Close Waste Connections Dunn Construction and Demolition Debris Dump!

Close Waste Connections Dunn Construction and Demolition Debris Dump!

by Tom Ellis

RENSSELAER, NY: Rensselaer and East Greenbush (R&EG) residents continue organizing to close the Waste Connections (WC) Dunn construction and demolition debris dump. The overarching issue is the dump is sited in a major population area and thus affects many people. It is located next to the Rensselaer public school campus and in between R&EG neighborhoods. Tractor trailers–sometimes in convoys–traverse downtown Rensselaer streets every weekday from 6:30 a.m. until late afternoon, ruining the health and quality of life for many residents.

The Rensselaer Environmental Coalition (REC), of which I am a member, held a community meeting on May 19 attended by more than 100, in-person and virtually. REC updated attendees about ongoing dump pollution and the latest developments, and provided information about how to give oral and written comments during the permit renewal process, including at the upcoming June 14 Waste Connections Environmental Justice meeting and future DEC (NYS Department of Environmental Conservation) public comment period and hearings.

Waste Connections applied to DEC in January for a dump permit renewal. DEC determined the application to be incomplete, WC resubmitted, and DEC replied in late March that the application remained incomplete.

WC is attempting to limit DEC’s permit review to one issue: a berm WC hopes to construct between the dump and the school.
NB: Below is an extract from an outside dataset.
-1.9, 26.55]], "relaxed_positions_A": [[-5.7, -7.67, 7.59], [-3.8, -6.62, 7.02], [-7.59, -10.74, 8.96], [-5.7, -9.4, 9.06], [-5.7, -8.05, 10.97], [-7.59, -6.69, 10.92], [-3.8, -5.37, 12.84], [-5.7, -9.4, 12.84], [-5.7, -8.06, 14.74], [-3.8, -6.71, 14.74], [-7.6, -10.74, 16.64], [-5.7, -9.4, 16.64], [-5.7, -8.06, 18.54], [-7.6, -6.71, 18.54], [-7.6, -10.76, 20.48], [-5.68, -9.44, 20.4], [-5.7, -8.14, 22.31], [-7.6, -6.76, 22.27], [-7.62, -10.32, 24.23], [-5.52, -9.3, 24.23], [-5.7, -2.3, 7.59], [-3.8, -1.25, 7.02], [-7.59, -5.37, 8.96], [-5.7, -4.03, 9.06], [-5.7, -2.67, 10.97], [-7.59, -1.32, 10.92], [-3.8, 0.0, 12.84], [-5.7, -4.03, 12.84], [-5.7, -2.69, 14.74], [-3.8, -1.34, 14.74], [-7.6, -5.37, 16.64], [-5.7, -4.03, 16.64], [-5.7, -2.69, 18.54], [-7.6, -1.34, 18.54], [-7.58, -5.37, 20.43], [-5.68, -4.02, 20.43], [-5.72, -2.78, 22.4], [-7.58, -1.43, 22.22], [-7.93, -5.58, 24.16], [-5.89, -4.08, 24.33], [-1.9, -7.67, 7.59], [-7.6, -6.62, 7.02], [-3.8, -10.74, 8.96], [-9.49, -9.4, 9.06], [-1.9, -8.05, 10.97], [-3.8, -6.69, 10.92], [-7.6, -5.37, 12.84], [-9.49, -9.4, 12.84], [-1.9, -8.06, 14.74], [-7.6, -6.71, 14.74], [-3.8, -10.74, 16.64], [-9.49, -9.4, 16.64], [-1.9, -8.06, 18.54], [-3.8, -6.71, 18.54], [-3.76, -10.77, 20.49], [-9.48, -9.4, 20.44], [-1.93, -8.09, 22.38], [-3.84, -6.73, 22.22], [-3.5, -10.81, 24.95], [-9.46, -8.98, 24.45], [-1.9, -2.3, 7.59], [-7.6, -1.25, 7.02], [-3.8, -5.37, 8.96], [-1.9, -4.03, 9.06], [-1.9, -2.67, 10.97], [-3.8, -1.32, 10.92], [0.0, 0.0, 12.84], [-1.9, -4.03, 12.84], [-1.9, -2.69, 14.74], [-7.6, -1.34, 14.74], [-3.8, -5.37, 16.64], [-1.9, -4.03, 16.64], [-1.9, -2.69, 18.54], [-3.8, -1.34, 18.54], [-3.78, -5.35, 20.38], [-1.88, -4.01, 20.43], [-1.93, -2.72, 22.37], [-3.82, -1.37, 22.32], [-3.98, -5.11, 23.74], [-2.07, -4.04, 24.24], [-5.7, -13.04, 7.59], [-3.8, -11.99, 7.02], [-3.8, -0.0, 8.96], [-5.7, -14.77, 9.06], [-5.7, -13.42, 10.97], [-7.59, -12.06, 10.92], [-3.8, -10.74, 12.84], [-5.7, -14.77, 12.84], [-5.7, -13.43, 14.74], [-3.8, -12.08, 14.74], [-3.8, 0.0, 16.64], [-5.7, -14.77, 16.64], [-5.7, -13.43, 18.54], [-7.6, -12.08, 18.54], [-3.81, 0.02, 20.41], [-5.71, -14.72, 20.46], [-5.56, -13.22, 22.3], [-7.54, -11.99, 22.51], [-7.42, -15.74, 23.76], [-5.41, -14.75, 24.1], [-9.5, -13.04, 7.59], [-7.6, -11.99, 7.02], [-7.59, -0.0, 8.96], [-9.49, -14.77, 9.06], [-9.49, -13.42, 10.97], [-3.8, -12.06, 10.92], [-7.6, -10.74, 12.84], [-9.49, -14.77, 12.84], [-9.49, -13.43, 14.74], [-7.6, -12.08, 14.74], [0.0, 0.0, 16.64], [-9.49, -14.77, 16.64], [-9.49, -13.43, 18.54], [-3.8, -12.08, 18.54], [-3.8, -16.06, 20.37], [-9.49, -14.72, 20.52], [-9.46, -13.3, 22.47], [-3.69, -11.94, 22.47], [-11.09, -15.78, 23.54], [-9.33, -14.75, 24.45], [-7.72, -5.93, 36.12], [-3.15, -8.93, 35.96], [-4.59, -7.14, 35.78], [-9.18, -8.51, 34.34], [-3.18, -6.77, 33.97], [-6.93, -5.73, 33.22], [-2.18, -8.66, 32.0], [-3.75, -6.9, 31.73], [-8.06, -8.26, 30.45], [-1.98, -6.47, 30.03], [-5.66, -5.75, 28.93], [-8.63, -8.39, 28.03], [-2.45, -6.59, 27.77], [-6.97, -8.07, 26.45], [-8.14, -6.09, 26.06], [-6.77, -9.96, 36.12], [-9.8, -12.96, 35.96], [-3.65, -11.17, 35.78], [-8.23, -12.54, 34.34], [-9.82, -10.8, 33.97], [-5.99, -9.76, 33.22], [-8.83, -12.69, 32.0], [-2.8, -10.93, 31.73], [-7.1, -12.24, 30.52], [-8.69, -10.48, 30.1], [-4.87, -8.99, 28.99], [-7.75, -12.39, 28.26], [-9.3, -10.7, 27.8], [-5.95, -12.12, 26.7], [-7.52, -10.51, 26.25], [-5.82, -13.98, 36.12], [-5.05, -0.87, 35.96], [-10.29, -15.2, 35.78], [-3.48, -0.45, 34.34], [-8.87, -14.83, 33.97], [-5.04, -13.79, 33.22], [-4.08, -0.6, 32.0], [-9.45, -14.96, 31.73], [-2.32, -0.16, 30.59], [-7.69, -14.53, 30.18], [-3.94, -13.28, 29.21], [-2.96, -0.31, 28.3], [-8.37, -14.66, 27.97], [-4.99, -15.87, 26.94], [-6.62, -14.26, 26.63], [-1.07, -1.9, 36.12], [-4.1, -4.9, 35.96], [-5.54, -3.11, 35.78], [-2.53, -4.48, 34.34], [-4.12, -2.74, 33.97], [-7.88, -1.71, 33.22], [-3.13, -4.63, 32.0], [-4.7, -2.87, 31.73], [-1.37, -4.22, 30.52], [-2.91, -2.49, 30.12], [-6.62, -1.53, 29.08], [-1.9, -4.33, 28.12], [-3.44, -2.53, 27.88], [-7.78, -3.71, 26.72], [-1.6, -1.93, 26.5]], "largest_force_eV_per_A": 0.042}, "run_times": ["structure search with the learned potential PET-MAD and D3 (180 atoms): 225 s on 16 vCPUs (AMD EPYC).", "r²SCAN+rVV10 potentials and edges of a bulk crystal in our DFT code (2 atoms): 4 s on 16 vCPUs (AMD EPYC).", "HSE06 band edges of a bulk crystal in our DFT code (2 atoms): 9 s on 16 vCPUs (Intel Xeon).", "r²SCAN+rVV10 relaxation of a slab in our DFT code, 5 runs (60 to 180 atoms): 148 to 1,887 s each on 16 vCPUs (Intel Xeon).", "r²SCAN+rVV10 single point of a slab in our DFT code, 5 runs (60 to 180 atoms): 64 to 805 s each on 16 vCPUs (Intel Xeon)."]}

This is problematic for many reasons:

  • WC may try to ignore all other concerns raised by dump opponents at its June 14 environmental justice meeting and later.
  • Several times in recent years, DEC officials, including the commissioner, wrote or said, DEC would treat any renewal application as a new application.
  • In 2012 when DEC approved the initial dump application (the dump opened in January 2015), DEC committed regulatory malpractice. DEC allowed WC to review the public comments submitted in opposition to the dump; DEC apparently never reviewed the WC responses for completeness and accuracy. DEC then issued the dump permit based on the deceptively flawed WC analysis.
  • One example of this is that WC denied that the dump would be sited right next to a brand new school even though this was a major concern raised by the public. DEC accepted this incredibly important misrepresentation and licensed the dump.
  • The point here is that the original dump approval was massively fraudulent in that many of the important issues (school proximity, tractor trailer truck traffic, diesel exhaust, noise, dust, dirt, air pollution) were neglected by both WC and DEC. If WC can get away with insisting that the only difference between the 2012 and 2022 applications is the berm, then all the critically important environmental, health, and quality of life issues that were never examined in 2012 would remain unexamined by DEC again, facilitating a wrongful relicensing.
  • In 2003, DEC rejected a thorough $40 million cleanup of the BASF industrial manufacturing site south of downtown Rensselaer, and allowed BASF a $7 million partial cleanup. DEC justified this saying the costlier and better cleanup would cause too much truck traffic, noise and congestion in Rensselaer. Nine years later, DEC “forgot” its concerns about noise, heavy truck traffic and congestion when it approved the WC dump application.

It DEC requires a full environmental review, it may take years to complete. The WC dump should be closed now but under no circumstances should DEC allow the dump to remain open past July 22 when its permit expires.